Some other points Dr. Lucas made about silver bear repeating here: “Over the last 450 years, silver has moved from being produced largely in primary mines to being a by- or co-product from ores beneficiated through advanced smelting, hydro-metallurgy and electro-winning. Nowadays, 70% of silver production is considered by be a by-product of zinc, lead, copper and gold mines, where the financing decisions are made independently of the silver price extant at the time of the decision or indeed the forward price set by the financial markets.”

 

“Today, but the nature of the industry, a 10% increase in primary silver supply will lead only to a 3% increase in total newly mined silver,” he said. Only large-scale new mine projects in lead, zinc, copper and gold will change the supply equation, he said. “These have been few and far between in the last 10 years and there is an undoubted death of world-class deposits coming on stream to pace the copper and zinc price – which says it all.”

 

* * *

 

Gerhard Spitzer, who listens to Bunker Hill Mine owner Robert Hopper’s daily Mining & Money Report webcast on silverminers.com (KWAL’s twice-daily broadcast of the program being a bit out of reception range) from his Montego Bay home near Capetown, S.A., dropped in on the King of Bunker Hill the other morning to meet the man behind the microphone.

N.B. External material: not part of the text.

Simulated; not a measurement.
{"material": "amorphous Si₆₃Mg₃₇ oxide", "nominal_atomic_percent": {"Mg": 14.07, "O": 61.98, "Si": 23.95}, "how_its_cells_were_made": "The learned potential PET-MAD-S 1.6 cooled 6 melts of about 100 atoms (starting temperature 3800 to 4200 K) at 84 to 92 K/ps, with its pressure corrected to DFT's, to 45% of their starting temperature, and then to 300 K in a few ps. VASP, in r²SCAN+rVV10 without spin, then relaxed each glass's atoms and volume at 0 K. Springs kept the hot anions from pairing. So fast a quench leaves more disorder than a real glass has, and the composition may really crystallise or unmix.", "cell": "Number 3 of 6. One cell's values scatter about the glass's.", "atoms_in_the_cell": {"Mg": 14, "O": 62, "Si": 24}, "structure": {"method": "A learned potential's quench, last relaxed in r²SCAN+rVV10 by our DFT code.", "cubic_cell_side_angstrom": 10.718, "positions_angstrom": {"Mg": [[3.22, 5.46, 4.68], [6.07, 6.91, 1.86], [7.81, 10.3, 2.09], [9.96, 9.68, 7.37], [7.84, 5.78, 3.97], [7.79, 7.9, 10.02], [3.5, 4.63, 1.7], [8.89, 2.89, 0.73], [2.84, 10.08, 1.65], [10.29, 2.3, 8.47], [10.22, 8.78, 1.74], [1.3, 0.13, 9.52], [3.22, 1.83, 3.01], [9.19, 7.93, 5.21]], "O": [[5.44, 7.42, 7.03], [1.06, 4.07, 4.75], [2.18, 6.2, 0.72], [0.58, 4.36, 0.07], [6.13, 8.93, 2.27], [8.94, 5.81, 8.02], [10.56, 1.92, 3.94], [10.45, 6.65, 1.12], [1.45, 6.55, 4.59], [3.97, 6.92, 9.07], [5.8, 3.04, 7.27], [8.47, 6.0, 10.49], [10.33, 7.77, 6.83], [10.35, 8.21, 3.64], [8.53, 9.35, 0.5], [9.08, 8.75, 8.89], [6.65, 5.02, 9.08], [4.76, 1.25, 8.81], [2.24, 1.8, 4.91], [9.59, 5.8, 4.81], [4.83, 1.6, 5.32], [4.29, 3.84, 9.28], [4.89, 9.45, 9.44], [2.85, 8.08, 7.11], [6.51, 3.44, 4.73], [3.65, 6.38, 2.79], [1.92, 8.33, 2.55], [6.84, 10.55, 4.02], [7.31, 7.38, 5.12], [6.07, 7.48, 10.64], [8.96, 3.52, 9.47], [1.15, 10.05, 7.67], [9.77, 10.6, 2.46], [3.63, 5.62, 6.54], [0.33, 9.53, 0.01], [2.51, 3.01, 1.33], [1.65, 0.62, 2.48], [9.03, 9.95, 5.64], [5.01, 8.66, 4.66], [10.67, 2.15, 1.29], [5.01, 5.23, 0.66], [3.7, 8.25, 0.74], [5.39, 0.68, 0.54], [9.78, 0.45, 9.16], [4.2, 10.66, 3.03], [6.41, 3.11, 10.69], [5.49, 2.6, 2.37], [1.64, 9.2, 5.11], [3.94, 3.9, 3.68], [2.98, 0.08, 10.54], [7.44, 1.38, 6.06], [3.35, 10.59, 6.46], [8.9, 4.43, 1.89], [6.62, 9.61, 6.45], [6.17, 5.27, 3.1], [0.11, 2.29, 6.6], [7.71, 1.46, 1.43], [3.21, 2.48, 7.21], [0.49, 6.55, 9.24], [8.1, 6.92, 2.24], [0.53, 5.39, 6.88], [1.19, 2.12, 9.7]], "Si": [[6.24, 1.94, 1.08], [1.19, 2.86, 0.41], [8.96, 5.91, 1.36], [2.88, 7.26, 1.74], [3.37, 1.4, 6.01], [5.56, 4.41, 10.13], [5.43, 9.71, 3.47], [3.94, 6.91, 7.41], [10.43, 6.48, 7.78], [0.71, 2.49, 5.17], [4.49, 2.7, 8.17], [0.73, 5.95, 0.0], [1.14, 8.1, 4.06], [0.11, 1.05, 2.58], [4.48, 0.2, 9.99], [6.11, 8.2, 5.81], [0.34, 5.44, 5.27], [6.18, 2.35, 5.87], [7.56, 10.56, 5.53], [9.59, 9.8, 10.03], [4.67, 7.98, 10.08], [8.27, 4.95, 9.21], [2.21, 9.45, 6.63], [5.56, 3.85, 3.46]]}}, "density": {"method": "The volume that VASP's r²SCAN+rVV10 gave after the learned potential's quench.", "known_error": "It was 4% from the measured density (root mean square) in 45 oxide glasses and dense films.", "g_per_cm3": 2.71}, "thermal_conductivity": {"method": "Calculated by the harmonic theory of Allen and Feldman, in r²SCAN+rVV10 without spin, by our plane-wave PAW DFT code. That relaxed the cell's atoms again at its volume, to 0.003 eV/Å, and found its force constants by perturbation theory, at 500 eV and Γ. They were interpolated to 4×4×4 wavevectors, with the long-ranged forces of the Born charges. A mode's diffusivity sums its couplings to the others by the heat flux, and we gave that sum's delta function a Gaussian's standard deviation of 1.4 meV, which is four spacings of the lower half of the modes. The modes have Bose–Einstein statistics, and the structure is frozen at every temperature. Anharmonicity, the long free paths of sound waves, any electrons' heat and a film's interfaces are left out.", "known_error": "It usually reads low, and it failed its check on films. For about 55 bulk oxide glasses at room temperature, it gave a median 0.8 of the measured value, and 0.65 to 1.1 for eight in ten. About a quarter of those were measured as diffusivities, which we multiplied by our own heat capacities. For 19 oxide and nitride films the median was 0.8 too, but that range was 0.5 to 1.6, and it predicted the changes between one laboratory's films no better than assuming none. In–Zn and In–Ga–Zn oxides read 0.45 to 0.75, and no oxide of Hf or Zr could be checked. Other temperatures are nearly unchecked, and the cold values can be much lower still, as Si₃N₄'s was at 100 K.", "at_300_k_w_per_m_k": 0.985, "along_x_y_and_z_at_300_k_w_per_m_k": [0.922, 0.966, 1.07], "by_temperature_w_per_m_k": {"100 K": 0.459, "150 K": 0.668, "200 K": 0.812, "250 K": 0.913, "300 K": 0.985, "400 K": 1.08, "500 K": 1.14, "600 K": 1.18}}, "dielectric_response": {"method": "Perturbation theory in r²SCAN+rVV10 by our DFT code, on a shifted 2×2×2 mesh, with the ions' part from the harmonic modes at Γ. One soft mode can dominate that part in a cell.", "known_error": "These weren't themselves checked against measurements. In 356 oxide cells both constants were a median 2% above those of a method in VASP, whose static constant erred by about 25% against measured oxides. That one was 1.6 to 1.8 times too high for five of nine films with much La or Zr, and only 0.4 to 0.6 of the four highest measured constants, those of Nb₂O₅, SrTa₂O₆, LaLuO₃ and a bismuth borate.", "electronic_dielectric_constant": 2.48, "static_dielectric_constant": 5.82, "mean_born_charges_e": {"Mg": 2.05, "O": -1.67, "Si": 3.11}}, "run_times": ["r²SCAN+rVV10 relaxation, perturbation theory with a field and Allen–Feldman sums in our DFT code (100 atoms): 426 s on 16 vCPUs (AMD EPYC)."]}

A native of Austria, Spitzer sadly reports that Capetown is going the way of Johannesburg, which like the rest of South Africa is slowly going the way of Rhodesia. People down there are stocking up on silver and gold, and planning an exit strategy. Spitzer, his nephew and niece-in-law (?) toured SRLM’s Sunshine Mine operations and NJMC’s New Jersey concentrator. He feels better holding North Idaho silver and gold stocks than South African mining stocks. Go figure.

 

* * *

Speaking of foreign interest in the Silver Valley, a Canadian company, Silver Fields Resources (TSXV:SF), is ramping up activity on the Beacon Light Mine up the old Ford Hill Road east of Mullan. The company’s primary focus is silver with current properties located in Idaho, Montana, and Zacatecas Mexico. SF has hired geologist Herb Bradshaw of Spokane to carry out an initial exploration program on this past producer.

 

“The program is required to define the local geology of the property to verify the condition of surface access to various adits and shafts; to verify underground access to the existing mineral zones; and to propose a budget for these purposes. Upon completion of such a program, management would be in a position to finalize a realistic Phase I budget for the opening up and studying of the property's mineralized zones and to evaluate the feasibility of defining a potential mineral resource at the mine,” the company said in a press release.

 

* * *

 

So as the Dog Days slide by, silver and gold, only slightly punchy from the midsummer doldrums, are building nice bases for the launch of their Fall rally. The 50 or so silver stocks we track are all in the tank at the moment, trading at 30 to 50 percent or so off their recent 52-week highs. That, as much as the Comex and Fed shenanigans, signals the bottom of this bull-market correction. We’d start loading up already, but in this 90-degree Wallace summer heat, there just ain’t enough energy to pick up the phone.